▶ [What to produce]:
The forum post below, about making a pandas.Series from an array-like, shows some printed output between "This results in" and "This is not what I would expect". List every line of that output in order.
##### Excerpted text #####
1

I have a numpy array-like (as stated here, simply an object that can be used to create a numpy array), and want to create a pandas.Series from it. According to its documentation, it supports array-likes. Now consider the following MWE.

import numpy as np
import pandas as pd

class ArrayLike:
    def __array__(self, dtype = None):
        return np.asarray([0, 1])

a = ArrayLike()
print(pd.Series(a))
print(pd.Series(np.asarray(a)))

This results in

0    <__main__.ArrayLike object at [...]>
dtype: object
0    0
1    1
dtype: int64

This is not what I would expect, since the whole point of the array-like is the ability to convert to a numpy array, so the behaviour when creating the series directly from my ArrayLike seems weird to me.

Is this intentional from pandas, and if so, what is the reasoning behind it? And is there any possibility to achive the behaviour of the second statement when directly calling pd.Series on my object?
##### Provided information #####
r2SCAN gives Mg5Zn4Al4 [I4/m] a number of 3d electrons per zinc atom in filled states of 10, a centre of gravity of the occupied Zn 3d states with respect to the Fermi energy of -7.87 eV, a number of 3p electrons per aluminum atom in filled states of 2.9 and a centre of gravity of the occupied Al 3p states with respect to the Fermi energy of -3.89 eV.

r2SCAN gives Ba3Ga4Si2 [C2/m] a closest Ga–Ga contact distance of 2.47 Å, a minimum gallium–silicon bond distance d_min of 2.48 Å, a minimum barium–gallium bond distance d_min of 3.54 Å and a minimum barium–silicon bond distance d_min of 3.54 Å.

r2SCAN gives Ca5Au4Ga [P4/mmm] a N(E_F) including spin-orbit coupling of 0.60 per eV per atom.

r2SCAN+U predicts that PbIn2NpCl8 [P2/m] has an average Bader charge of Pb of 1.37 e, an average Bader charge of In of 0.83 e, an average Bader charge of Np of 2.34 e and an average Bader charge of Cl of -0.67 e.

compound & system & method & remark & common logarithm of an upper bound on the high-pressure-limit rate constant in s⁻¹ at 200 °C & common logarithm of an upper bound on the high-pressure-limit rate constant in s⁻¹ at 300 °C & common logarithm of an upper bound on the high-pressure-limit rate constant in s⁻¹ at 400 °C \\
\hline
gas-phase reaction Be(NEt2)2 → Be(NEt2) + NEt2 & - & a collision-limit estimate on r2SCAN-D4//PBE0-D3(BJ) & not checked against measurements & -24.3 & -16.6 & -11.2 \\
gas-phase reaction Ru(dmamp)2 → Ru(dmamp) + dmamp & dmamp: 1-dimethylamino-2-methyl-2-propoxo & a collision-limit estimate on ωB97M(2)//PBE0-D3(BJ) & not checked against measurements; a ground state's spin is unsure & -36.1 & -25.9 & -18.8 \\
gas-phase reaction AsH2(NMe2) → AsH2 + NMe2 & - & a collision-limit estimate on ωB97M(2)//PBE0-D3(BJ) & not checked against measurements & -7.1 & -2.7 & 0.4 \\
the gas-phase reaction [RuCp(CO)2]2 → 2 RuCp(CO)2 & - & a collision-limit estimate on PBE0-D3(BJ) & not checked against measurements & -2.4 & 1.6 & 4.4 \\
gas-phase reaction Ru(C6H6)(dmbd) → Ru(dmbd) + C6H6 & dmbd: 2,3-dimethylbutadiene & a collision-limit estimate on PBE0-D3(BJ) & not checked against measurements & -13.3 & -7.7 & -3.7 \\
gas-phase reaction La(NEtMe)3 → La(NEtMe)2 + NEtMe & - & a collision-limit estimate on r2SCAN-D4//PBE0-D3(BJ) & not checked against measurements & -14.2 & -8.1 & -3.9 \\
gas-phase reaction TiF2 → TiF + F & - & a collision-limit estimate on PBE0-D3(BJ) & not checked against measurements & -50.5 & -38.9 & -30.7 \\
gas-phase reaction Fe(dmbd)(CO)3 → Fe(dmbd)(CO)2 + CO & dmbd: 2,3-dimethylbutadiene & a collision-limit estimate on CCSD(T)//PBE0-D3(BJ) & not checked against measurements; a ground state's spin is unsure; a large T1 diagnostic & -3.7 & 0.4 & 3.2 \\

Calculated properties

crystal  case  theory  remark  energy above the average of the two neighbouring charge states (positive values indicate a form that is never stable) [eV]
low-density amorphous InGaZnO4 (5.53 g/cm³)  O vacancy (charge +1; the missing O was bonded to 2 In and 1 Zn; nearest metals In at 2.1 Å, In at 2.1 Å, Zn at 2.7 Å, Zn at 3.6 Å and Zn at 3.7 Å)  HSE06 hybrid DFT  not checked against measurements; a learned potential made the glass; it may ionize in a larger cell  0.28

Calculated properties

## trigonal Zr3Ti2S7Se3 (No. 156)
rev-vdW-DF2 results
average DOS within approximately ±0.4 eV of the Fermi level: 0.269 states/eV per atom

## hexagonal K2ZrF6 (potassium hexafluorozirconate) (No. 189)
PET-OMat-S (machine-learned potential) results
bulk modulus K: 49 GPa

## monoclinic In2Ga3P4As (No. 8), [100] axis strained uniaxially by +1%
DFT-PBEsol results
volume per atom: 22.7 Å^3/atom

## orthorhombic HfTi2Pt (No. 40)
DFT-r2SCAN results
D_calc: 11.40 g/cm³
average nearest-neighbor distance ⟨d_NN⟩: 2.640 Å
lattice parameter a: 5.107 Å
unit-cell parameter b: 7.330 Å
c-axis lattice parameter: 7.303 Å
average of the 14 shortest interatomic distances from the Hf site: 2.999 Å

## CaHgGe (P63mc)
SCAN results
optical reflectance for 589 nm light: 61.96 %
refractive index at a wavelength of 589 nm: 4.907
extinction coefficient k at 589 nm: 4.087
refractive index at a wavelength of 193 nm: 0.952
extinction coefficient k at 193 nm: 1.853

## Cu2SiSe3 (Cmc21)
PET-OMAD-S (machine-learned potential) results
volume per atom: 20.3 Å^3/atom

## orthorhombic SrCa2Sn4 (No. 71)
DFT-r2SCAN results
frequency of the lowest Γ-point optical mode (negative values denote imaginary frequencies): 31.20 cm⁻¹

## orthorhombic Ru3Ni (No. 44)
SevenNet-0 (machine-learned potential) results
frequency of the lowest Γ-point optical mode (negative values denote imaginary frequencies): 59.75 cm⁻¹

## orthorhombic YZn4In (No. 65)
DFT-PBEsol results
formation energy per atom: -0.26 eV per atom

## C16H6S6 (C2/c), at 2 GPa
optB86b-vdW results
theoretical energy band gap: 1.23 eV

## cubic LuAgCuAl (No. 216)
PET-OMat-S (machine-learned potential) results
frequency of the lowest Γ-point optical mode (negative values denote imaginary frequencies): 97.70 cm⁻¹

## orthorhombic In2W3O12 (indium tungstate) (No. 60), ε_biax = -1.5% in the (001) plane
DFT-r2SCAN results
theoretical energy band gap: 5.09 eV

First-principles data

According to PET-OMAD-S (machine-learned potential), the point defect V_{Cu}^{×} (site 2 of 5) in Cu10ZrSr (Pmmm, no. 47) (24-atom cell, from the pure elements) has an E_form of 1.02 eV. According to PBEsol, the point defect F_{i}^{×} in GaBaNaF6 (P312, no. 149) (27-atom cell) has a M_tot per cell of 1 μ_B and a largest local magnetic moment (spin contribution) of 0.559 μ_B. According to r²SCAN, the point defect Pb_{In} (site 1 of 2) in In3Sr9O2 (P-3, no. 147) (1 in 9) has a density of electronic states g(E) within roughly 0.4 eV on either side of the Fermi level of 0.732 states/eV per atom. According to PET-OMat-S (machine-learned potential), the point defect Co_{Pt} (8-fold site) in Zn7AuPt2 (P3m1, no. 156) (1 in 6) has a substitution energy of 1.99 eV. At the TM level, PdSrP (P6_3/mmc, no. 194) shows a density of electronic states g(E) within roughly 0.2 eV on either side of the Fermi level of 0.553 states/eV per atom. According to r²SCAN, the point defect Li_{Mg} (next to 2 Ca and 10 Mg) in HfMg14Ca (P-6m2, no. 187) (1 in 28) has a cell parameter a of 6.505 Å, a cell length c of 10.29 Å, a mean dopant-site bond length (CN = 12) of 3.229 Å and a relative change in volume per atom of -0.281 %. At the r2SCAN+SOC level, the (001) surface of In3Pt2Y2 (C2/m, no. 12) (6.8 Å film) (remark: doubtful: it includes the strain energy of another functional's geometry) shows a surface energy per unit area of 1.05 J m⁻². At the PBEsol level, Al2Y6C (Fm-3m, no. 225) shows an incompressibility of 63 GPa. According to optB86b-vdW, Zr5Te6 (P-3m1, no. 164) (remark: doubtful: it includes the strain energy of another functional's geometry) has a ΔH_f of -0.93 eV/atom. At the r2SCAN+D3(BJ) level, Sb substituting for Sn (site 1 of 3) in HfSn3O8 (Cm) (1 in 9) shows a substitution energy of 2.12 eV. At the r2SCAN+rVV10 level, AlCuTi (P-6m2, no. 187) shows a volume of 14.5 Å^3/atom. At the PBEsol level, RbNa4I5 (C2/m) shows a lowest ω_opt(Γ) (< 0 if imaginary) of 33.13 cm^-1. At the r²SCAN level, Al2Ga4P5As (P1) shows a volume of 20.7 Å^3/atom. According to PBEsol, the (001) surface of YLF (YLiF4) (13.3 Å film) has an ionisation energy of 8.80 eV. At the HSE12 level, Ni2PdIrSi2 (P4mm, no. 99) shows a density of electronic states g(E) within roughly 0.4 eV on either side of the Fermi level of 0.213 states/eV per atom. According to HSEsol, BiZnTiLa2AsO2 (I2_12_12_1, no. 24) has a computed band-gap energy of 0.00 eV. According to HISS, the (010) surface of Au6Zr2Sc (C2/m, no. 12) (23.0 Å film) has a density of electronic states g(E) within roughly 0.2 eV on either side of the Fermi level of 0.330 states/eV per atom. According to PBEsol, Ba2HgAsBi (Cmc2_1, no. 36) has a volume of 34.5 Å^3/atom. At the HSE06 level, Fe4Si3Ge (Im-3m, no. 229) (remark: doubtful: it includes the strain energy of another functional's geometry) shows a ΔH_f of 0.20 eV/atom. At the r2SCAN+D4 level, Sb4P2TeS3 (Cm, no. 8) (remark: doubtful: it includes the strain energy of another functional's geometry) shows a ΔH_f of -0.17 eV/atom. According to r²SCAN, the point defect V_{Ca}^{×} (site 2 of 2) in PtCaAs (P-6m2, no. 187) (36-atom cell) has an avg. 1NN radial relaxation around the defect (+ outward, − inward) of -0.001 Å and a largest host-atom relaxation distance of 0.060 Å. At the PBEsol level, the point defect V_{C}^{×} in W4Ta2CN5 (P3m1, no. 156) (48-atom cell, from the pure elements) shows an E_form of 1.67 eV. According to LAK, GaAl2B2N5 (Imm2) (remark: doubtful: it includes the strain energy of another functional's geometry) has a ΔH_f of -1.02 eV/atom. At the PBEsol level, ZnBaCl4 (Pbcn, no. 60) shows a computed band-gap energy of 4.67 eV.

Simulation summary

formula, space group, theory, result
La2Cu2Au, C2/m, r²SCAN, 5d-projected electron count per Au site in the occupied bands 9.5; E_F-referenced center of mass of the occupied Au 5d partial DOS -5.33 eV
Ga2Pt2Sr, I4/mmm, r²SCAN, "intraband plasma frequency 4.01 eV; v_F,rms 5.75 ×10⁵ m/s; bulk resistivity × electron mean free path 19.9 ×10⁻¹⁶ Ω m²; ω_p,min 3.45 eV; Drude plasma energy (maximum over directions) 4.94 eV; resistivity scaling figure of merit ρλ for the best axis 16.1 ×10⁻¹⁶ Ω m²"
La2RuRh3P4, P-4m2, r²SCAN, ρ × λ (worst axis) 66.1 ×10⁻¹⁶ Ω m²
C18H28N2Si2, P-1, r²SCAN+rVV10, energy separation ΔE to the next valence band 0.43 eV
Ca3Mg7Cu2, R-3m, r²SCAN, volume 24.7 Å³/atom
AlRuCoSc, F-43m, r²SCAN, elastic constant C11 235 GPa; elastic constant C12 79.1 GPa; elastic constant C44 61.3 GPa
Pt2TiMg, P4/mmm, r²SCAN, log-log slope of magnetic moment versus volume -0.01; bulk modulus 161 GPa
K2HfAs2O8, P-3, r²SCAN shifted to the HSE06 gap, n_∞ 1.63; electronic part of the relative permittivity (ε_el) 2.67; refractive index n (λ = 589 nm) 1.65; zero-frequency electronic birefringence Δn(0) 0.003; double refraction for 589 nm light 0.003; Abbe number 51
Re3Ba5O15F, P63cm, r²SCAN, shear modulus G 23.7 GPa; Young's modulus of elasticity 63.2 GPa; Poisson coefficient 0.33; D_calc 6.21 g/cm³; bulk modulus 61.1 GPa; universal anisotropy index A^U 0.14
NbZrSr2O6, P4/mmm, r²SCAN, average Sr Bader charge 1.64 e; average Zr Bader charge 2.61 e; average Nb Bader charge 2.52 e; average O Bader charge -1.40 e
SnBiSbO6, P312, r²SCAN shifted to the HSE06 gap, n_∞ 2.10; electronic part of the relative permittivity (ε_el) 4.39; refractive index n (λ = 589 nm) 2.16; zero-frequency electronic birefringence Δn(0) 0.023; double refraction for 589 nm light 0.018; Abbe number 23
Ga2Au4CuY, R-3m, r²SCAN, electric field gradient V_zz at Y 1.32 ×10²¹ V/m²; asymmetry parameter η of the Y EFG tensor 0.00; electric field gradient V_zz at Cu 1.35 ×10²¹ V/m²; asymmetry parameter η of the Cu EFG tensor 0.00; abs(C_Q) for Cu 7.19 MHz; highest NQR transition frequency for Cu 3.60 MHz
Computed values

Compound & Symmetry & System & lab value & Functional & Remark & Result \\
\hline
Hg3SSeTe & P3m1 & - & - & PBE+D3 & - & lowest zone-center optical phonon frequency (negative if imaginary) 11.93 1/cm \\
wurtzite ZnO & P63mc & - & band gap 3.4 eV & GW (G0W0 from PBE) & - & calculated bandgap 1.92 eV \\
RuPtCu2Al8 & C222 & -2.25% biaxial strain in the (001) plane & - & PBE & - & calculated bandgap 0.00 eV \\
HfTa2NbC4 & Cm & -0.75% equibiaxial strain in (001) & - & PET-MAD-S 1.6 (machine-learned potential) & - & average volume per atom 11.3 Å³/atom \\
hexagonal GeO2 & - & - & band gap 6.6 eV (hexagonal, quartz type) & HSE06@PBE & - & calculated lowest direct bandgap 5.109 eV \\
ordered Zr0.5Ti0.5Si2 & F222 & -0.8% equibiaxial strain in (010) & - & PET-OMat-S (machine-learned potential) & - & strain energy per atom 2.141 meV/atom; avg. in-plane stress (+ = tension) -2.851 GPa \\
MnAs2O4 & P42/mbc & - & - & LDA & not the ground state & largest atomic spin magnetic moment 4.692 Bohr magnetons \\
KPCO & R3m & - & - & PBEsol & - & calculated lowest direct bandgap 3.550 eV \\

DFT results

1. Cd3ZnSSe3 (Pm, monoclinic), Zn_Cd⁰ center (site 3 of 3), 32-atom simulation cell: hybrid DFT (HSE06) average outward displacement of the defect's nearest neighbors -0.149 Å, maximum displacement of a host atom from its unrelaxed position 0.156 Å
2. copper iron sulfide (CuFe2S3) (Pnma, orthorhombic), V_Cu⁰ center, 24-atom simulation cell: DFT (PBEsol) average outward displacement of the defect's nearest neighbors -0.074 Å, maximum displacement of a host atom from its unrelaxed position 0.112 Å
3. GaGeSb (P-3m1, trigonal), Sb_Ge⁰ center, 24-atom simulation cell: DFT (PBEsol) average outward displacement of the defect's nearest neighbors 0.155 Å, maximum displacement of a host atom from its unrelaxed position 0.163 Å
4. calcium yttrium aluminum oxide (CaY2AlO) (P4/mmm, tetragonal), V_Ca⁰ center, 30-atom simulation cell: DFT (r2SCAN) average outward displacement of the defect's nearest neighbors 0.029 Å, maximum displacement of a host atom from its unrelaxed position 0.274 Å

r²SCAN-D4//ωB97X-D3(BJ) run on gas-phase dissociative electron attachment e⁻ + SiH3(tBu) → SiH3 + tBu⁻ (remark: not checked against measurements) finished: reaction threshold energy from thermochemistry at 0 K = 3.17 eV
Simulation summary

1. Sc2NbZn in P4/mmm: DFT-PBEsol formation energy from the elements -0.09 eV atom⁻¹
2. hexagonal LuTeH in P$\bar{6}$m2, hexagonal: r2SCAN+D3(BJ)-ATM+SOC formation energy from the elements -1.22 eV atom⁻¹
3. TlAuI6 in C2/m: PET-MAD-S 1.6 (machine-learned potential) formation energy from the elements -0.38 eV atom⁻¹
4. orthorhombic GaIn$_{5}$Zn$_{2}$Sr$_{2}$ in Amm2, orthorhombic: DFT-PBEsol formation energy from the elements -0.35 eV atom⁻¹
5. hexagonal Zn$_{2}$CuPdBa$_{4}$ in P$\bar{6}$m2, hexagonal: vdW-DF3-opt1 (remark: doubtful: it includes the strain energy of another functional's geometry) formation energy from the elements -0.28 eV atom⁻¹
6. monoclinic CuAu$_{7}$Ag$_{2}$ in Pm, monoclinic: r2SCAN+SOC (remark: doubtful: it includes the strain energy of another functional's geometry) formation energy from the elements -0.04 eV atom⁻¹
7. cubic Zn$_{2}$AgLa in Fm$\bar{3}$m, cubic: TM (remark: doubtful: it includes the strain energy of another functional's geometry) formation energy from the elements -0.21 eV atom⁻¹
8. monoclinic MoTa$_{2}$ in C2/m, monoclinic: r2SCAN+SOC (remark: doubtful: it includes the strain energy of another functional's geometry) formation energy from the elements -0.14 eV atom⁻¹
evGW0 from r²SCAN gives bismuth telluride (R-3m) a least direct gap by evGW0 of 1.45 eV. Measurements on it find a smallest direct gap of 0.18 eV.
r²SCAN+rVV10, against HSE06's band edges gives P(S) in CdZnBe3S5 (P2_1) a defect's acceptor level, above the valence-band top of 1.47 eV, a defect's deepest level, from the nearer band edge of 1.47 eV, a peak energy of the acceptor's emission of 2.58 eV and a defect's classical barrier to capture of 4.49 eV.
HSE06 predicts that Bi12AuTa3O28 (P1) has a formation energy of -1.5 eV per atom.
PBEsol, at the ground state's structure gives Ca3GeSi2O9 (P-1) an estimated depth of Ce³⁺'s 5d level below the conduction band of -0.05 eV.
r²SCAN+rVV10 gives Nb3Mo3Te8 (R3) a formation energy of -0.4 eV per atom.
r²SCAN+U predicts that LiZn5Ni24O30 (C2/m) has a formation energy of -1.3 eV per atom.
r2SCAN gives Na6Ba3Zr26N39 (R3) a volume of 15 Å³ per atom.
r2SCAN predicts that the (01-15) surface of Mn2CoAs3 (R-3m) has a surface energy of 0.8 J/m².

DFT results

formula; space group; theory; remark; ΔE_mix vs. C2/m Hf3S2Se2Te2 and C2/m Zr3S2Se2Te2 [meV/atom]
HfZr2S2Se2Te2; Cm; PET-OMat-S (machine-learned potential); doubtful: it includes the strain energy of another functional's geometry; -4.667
#####
▶ [Reply to the task]:
- `0    <__main__.ArrayLike object at [...]>`
- `dtype: object`
- `0    0`
- `1    1`
- `dtype: int64`